2. Accordingly, the Commission on Ethics
concludes that the Respondent, as a member of the Springfield City Commission,
violated Section 112.313(2), Florida
Statutes, by soliciting the dismissal of a traffic citation against his son,
based upon the understanding that his future actions as a City commissioner
with respect to the police officer and/or the police department would be
influenced thereby, and Section 112.313(6), Florida Statutes, by threatening to
use his official position as a City Commissioner to adversely impact the Police
Department and/or Officer Rowswell’s job.
The
Administrative Law Judge’s recommendation of $5,000.00 as a civil penalty for
Respondent's violation of Sections 112.313(2) and 112.313(6), Florida Statutes,
is accepted. Likewise, her
recommendation that the Commission recommend that a public censure and
reprimand be issued to the Respondent also is accepted.
In
consideration of the foregoing and pursuant to Sections 112.317 and 112.324,
Florida Statutes, the Commission recommends that the Governor impose a civil
penalty upon the Respondent, Jimmy Whaley in the total amount of $5,000, and
that he receive a public censure and reprimand.
ORDERED by the State of Florida Commission
on Ethics this 4th day of September, 1997.
____________________________
Date Rendered
_______________________________
Kathy Chinoy
Chair
cc:
Mr.
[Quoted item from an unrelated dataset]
amorphous SiO2/HfO2 stack with an oxide layer whose cations are 50% lanthanum and 50% uranium | ML-DFT-r2SCAN (remark: a learned potential made the glass; this method failed a lab check; the HfO2 is largely crystalline) | threshold voltage shift: -0.327 V
Ta2CAs2(0001) surface (space group #164) | ML-DFT-r2SCAN | vacuum work function: 5.36 eV
Fr2Sc2Fe2O7(0001) surface (space group #156) | ML-DFT-r2SCAN | E_vac − E_VBM: 2.54 eV
URuIr2 (space group P4/mmm), (100) surface | ML-DFT-r2SCAN | surface energy per unit area: 2.59 J/m^2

Gary L. Printy, Attorney for Respondent
Mr. Eric S. Scott, Advocate for the Commission
Mr. Chad
Rowswell, Complainant
Honorable Carolyn S. Holifield, Administrative Law Judge
Division of Administrative Hearings
THIS ORDER
CONSTITUTES FINAL AGENCY ACTION. ANY PARTY WHO IS ADVERSELY AFFECTED BY THIS
ORDER HAS THE RIGHT TO SEEK JUDICIAL REVIEW UNDER SECTION 120.68, FLORIDA
STATUTES, BY FILING A NOTICE OF ADMINISTRATIVE APPEAL PURSUANT TO RULE 9.110,
FLORIDA RULES OF APPELLATE PROCEDURE, WITH THE CLERK OF THE COMMISSION ON
ETHICS, P.O. DRAWER 15709, TALLAHASSEE, FLORIDA 32317-5709 (physical address at
2822 Remington Green Circle, Suite 101); AND BY FILING A COPY OF THE NOTICE OF
APPEAL ATTACHED TO WHICH IS A CONFORMED COPY OF THE ORDER DESIGNATED IN THE
NOTICE OF APPEAL ACCOMPANIED BY THE APPLICABLE FILING FEES WITH THE APPROPRIATE
DISTRICT COURT OF APPEAL. THE NOTICE OF ADMINISTRATIVE APPEAL MUST BE FILED
WITHIN 30 DAYS OF THE DATE THIS ORDER IS RENDERED.